Homeroom's financials are in the top 1% of restaurant performance, and we do it while paying our staff a starting wage of nearly $17/hour, with a leadership team that is 70% women and people of color, and by using a lot of pretty radical approaches to business (open book finance, restorative conflict resolution, etc.).  And if we can do it in the restaurant industry where the failure rate is upwards of 90%, then anyone can do it.  You can read more about our values here with links to articles on each: https://www.homeroom510.com/

Homeroom has been featured everywhere from the Cooking Channel to USA Today to the Wall Street Journal, and our anti-harassment system system was recently featured in the Washington Post, New York Times, San Francisco Chronicle, and on 20/20.

Homeroom's Game-Changing Anti-Harassment System

Homeroom's stated mission is to be the best part of people's day for both guests and staff, and we are committed to building a restaurant culture that is inclusive, diverse and counter to many damaging industry norms. I thought we were doing an excellent job until three years ago, when I received a flood of emails from staff labeled "harassment" and requesting a meeting with me.             

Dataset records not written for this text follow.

formula & symmetry & system & method & result & observed \\
\hline
Ru-Ni-Cu-Al compound Ru$_{2}$Ni$_{3}$CuAl$_{6}$ & #99 & neutral missing ruthenium atom (site 1 of 2), 48-atom simulation cell & r2SCAN+rVV10 & electronic density of states near the Fermi level (within about 0.4 eV) 0.370 states/eV per atom & - \\
lanthanum niobium oxide (LaNbO$_{4}$) & #88 & germanium substitutional on niobium, 1 out of 8 & r2SCAN & net magnetic moment of the simulation cell (spin only) 1 Bohr magnetons; maximum local spin moment 0.147 Bohr magnetons & - \\
tetradymite-type Sb2SeTe2 & R-3m & Al substituting for Sb, 25% Al & HSE06 & calculated largest gap near E$_{F}$ 0.803 eV; calculated occupied-unoccupied gap 0.803 eV & undoped Sb2SeTe2 (R-3m): band gap 0.34 eV (296 K, optical transmission) \\
Ti3Pt3Ge2Si & Imm2 & - & MACE-MPA-0 (machine-learned potential) & lowest ω$_{opt}$(Γ) (< 0 if imaginary) 93.13 cm^-1 & - \\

First-principles data

| compound | case | theory | remark | ⁶⁷Zn quadrupolar coupling constant C_Q [MHz] |
|---|---|---|---|---|
| amorphous InGaZnO4 of low density (5.53 g/cm³) | Zn atom (bonded to 4 O at 1.99 to 2.11 Å), defect-free, quenched sample 3 | HSE06 on r2SCAN geometries | such values missed their lab check; a learned potential made the glass | -12.0 |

DFT results

Compound  System  Theory  Remark  Reaction energy of ligand uptake [eV]
non-crystalline HfF4  reaction Hf* + F* + SiH4(g) → HfH* + SiH3F(g) at a top Hf atom (originally bonded to 6 F), 1.39 nm² supercell  ωB97M-V//r2SCAN+rVV10  not checked against measurements; one site of one small amorphous model  1.08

DFT results

Calculations on SnGeBi2Te5 (space group R3m) (+0.8% uniaxial strain along [1-100]) with rev-vdW-DF2 yield a computed minimum direct band gap of 0.370 eV. Calculations on gallium orthoniobate (GaNbO4) (space group Pnc2) with DFT-r2SCAN yield a computed Eg of 3.6 eV.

Compound; Space group; Functional; Optical dielectric constant (real part, 633 nm); Imaginary permittivity ε″ at 633 nm
Ni₅GaBi; P4/mmm; r2SCAN; -12; 20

{"compound": "SrPbF₆", "space_group": "Fm-3m", "method": "PBEsol", "shear modulus (Hill average) [GPa]": 17.47, "Young's modulus (Hill average) [GPa]": 46.66, "elastic constant C11 [GPa]": 125.5, "elastic constant C12 [GPa]": 8.06, "elastic constant C44 [GPa]": 5.28}
{"compound": "ordered Li₀.₅Na₀.₅AgI₂", "space_group": "I-42m", "method": "PET-MAD-S 1.6 (machine-learned potential)", "shear modulus (Hill average) [GPa]": 3.57, "Young's modulus (Hill average) [GPa]": 10.07, "elastic constant C11 [GPa]": 22.70, "elastic constant C12 [GPa]": 18.15, "elastic constant C13 [GPa]": 17.44, "elastic constant C33 [GPa]": 19.43}
{"compound": "Ca3PCl3", "space_group": "Pm-3m", "method": "PBEsol", "shear modulus (Hill average) [GPa]": 28.85, "Young's modulus (Hill average) [GPa]": 70.96, "elastic constant C11 [GPa]": 104.1, "elastic constant C12 [GPa]": 13.58, "elastic constant C44 [GPa]": 21.18}
{"compound": "CdBe₄SSe₄", "space_group": "I-4m2", "method": "PBEsol", "shear modulus (Hill average) [GPa]": 40.86, "Young's modulus (Hill average) [GPa]": 103.9, "elastic constant C11 [GPa]": 137.9, "elastic constant C12 [GPa]": 28.44, "elastic constant C13 [GPa]": 55.97}
{"compound": "PdGa₂", "space_group": "I4/mcm", "method": "PET-MAD-S 1.6 (machine-learned potential)", "shear modulus (Hill average) [GPa]": 25.38, "Young's modulus (Hill average) [GPa]": 70.37, "elastic constant C11 [GPa]": 130.7, "elastic constant C12 [GPa]": 106.1, "elastic constant C13 [GPa]": 76.20, "elastic constant C33 [GPa]": 150.4}
{"compound": "Fe₂CoPd", "space_group": "Cmmm", "method": "PET-OMat-S (machine-learned potential)", "shear modulus (Hill average) [GPa]": 59.54, "Young's modulus (Hill average) [GPa]": 158.2, "Poisson's ratio (Hill average)": 0.329, "longitudinal speed of sound in a polycrystal [km/s]": 5.070, "transverse speed of sound in a polycrystal [km/s]": 2.560, "elastic Debye temperature [K]": 366.6}
{"compound": "In₅GaP₄Sb₂", "space_group": "C222", "method": "MACE-MPA-0 (machine-learned potential)", "shear modulus (Hill average) [GPa]": 22.79, "Young's modulus (Hill average) [GPa]": 60.14, "Poisson's ratio (Hill average)": 0.320, "Vickers hardness (empirical estimate) [GPa]": 3.441, "longitudinal speed of sound in a polycrystal [km/s]": 4.184, "transverse speed of sound in a polycrystal [km/s]": 2.155}
{"compound": "AsP₃Te₆", "space_group": "Cm", "method": "PET-MAD-S 1.6+D3(BJ) (machine-learned potential)", "shear modulus (Hill average) [GPa]": 18.49, "Young's modulus (Hill average) [GPa]": 43.88, "highest zone-centre vibration of the computed cell [cm⁻¹]": 299.2, "energy of mixing from As2Te3 and P2Te3 in the C2/m structure [meV/atom]": -0.259, "Poisson's ratio (Hill average)": 0.187}
{"compound": "ordered Mg₂Sn₀.₅Si₀.₅O₄", "space_group": "F-43m", "method": "rigid-ion Morse (force field)", "shear modulus (Hill average) [GPa]": 57.55, "Young's modulus (Hill average) [GPa]": 153.0, "highest zone-centre vibration of the computed cell [cm⁻¹]": 893.9, "Poisson's ratio (Hill average)": 0.329, "longitudinal speed of sound in a polycrystal [km/s]": 7.429, "transverse speed of sound in a polycrystal [km/s]": 3.748}
{"compound": "Au₇Sn", "space_group": "Fm-3m", "method": "MACE-MPA-0 (machine-learned potential)", "shear modulus (Hill average) [GPa]": 10.13, "Young's modulus (Hill average) [GPa]": 29.54, "elastic constant C11 [GPa]": 126.7, "elastic constant C12 [GPa]": 112.9, "elastic constant C44 [GPa]": 13.11, "Poisson's ratio (Hill average)": 0.458}
{"compound": "Pd₅SbGe", "space_group": "P4/mmm", "method": "MACE-MPA-0 (machine-learned potential)", "shear modulus (Hill average) [GPa]": 43.30, "Young's modulus (Hill average) [GPa]": 117.4, "elastic constant C11 [GPa]": 179.4, "elastic constant C12 [GPa]": 114.8, "elastic constant C13 [GPa]": 112.5, "elastic constant C33 [GPa]": 178.9}
{"compound": "Ag₂HgSnS₃Se", "space_group": "Cm", "method": "BEEF-vdW", "shear modulus (Hill average) [GPa]": 12.32, "Young's modulus (Hill average) [GPa]": 33.62, "Poisson's ratio (Hill average)": 0.365, "longitudinal speed of sound in a polycrystal [km/s]": 3.263, "transverse speed of sound in a polycrystal [km/s]": 1.505, "elastic Debye temperature [K]": 168.0}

The catalyst was a customer - ­ a father of four who had put his hand up the shirt of a busser clearing his family's table. The busser was so stunned she didn't report it, but the event sparked a flood of reactions from staff members who'd had similar experiences. At our meeting, women shared stories about harassment from customers and said that when they tried to report it to male managers, they were often ignored because the incidents seemed unthreatening through a male lens.

We reconvened for a problem-solving session: We knew that we had to create something that didn't rely on men making judgment calls on women's stories, because it was clear that system was failing all of us.

We decided on a color-coded system in which different types of customer behavior are categorized as yellow, orange or red. Yellow refers to a creepy vibe or unsavory look. Orange means comments with sexual undertones, such as certain compliments on a worker's appearance. Red signals overtly sexual comments or touching, or repeated incidents in the orange category after being told the comments were unwelcome.

When a staff member has a harassment problem, they report the color - "I have an orange at table five" - and the manager is required to take a specific action. If red is reported, the customer is ejected from the restaurant. Orange means the manager takes over the table. With a yellow, the manager must take over the table if the staff member chooses. In all cases, the manager's response is automatic, no questions asked. (At the time of our meeting, all our shift managers were men, though their supervisors were women; something else we've achieved since then is diversifying each layer of management.)

In the years since implementation, customer harassment has ceased to be a problem. Reds are nearly nonexistent, as most sketchy customers seem to be derailed at yellow or orange. We found that most customers who behave inappropriately test the waters before escalating and that women have a canny sixth sense for unwanted attention. When reds do occur, our employees are empowered to act decisively.  We have also since adapted this system to apply to racial harassment, or any other form of harassing behavior from customers, vendors, delivery people, or anyone external to the company that comes into contact with staff.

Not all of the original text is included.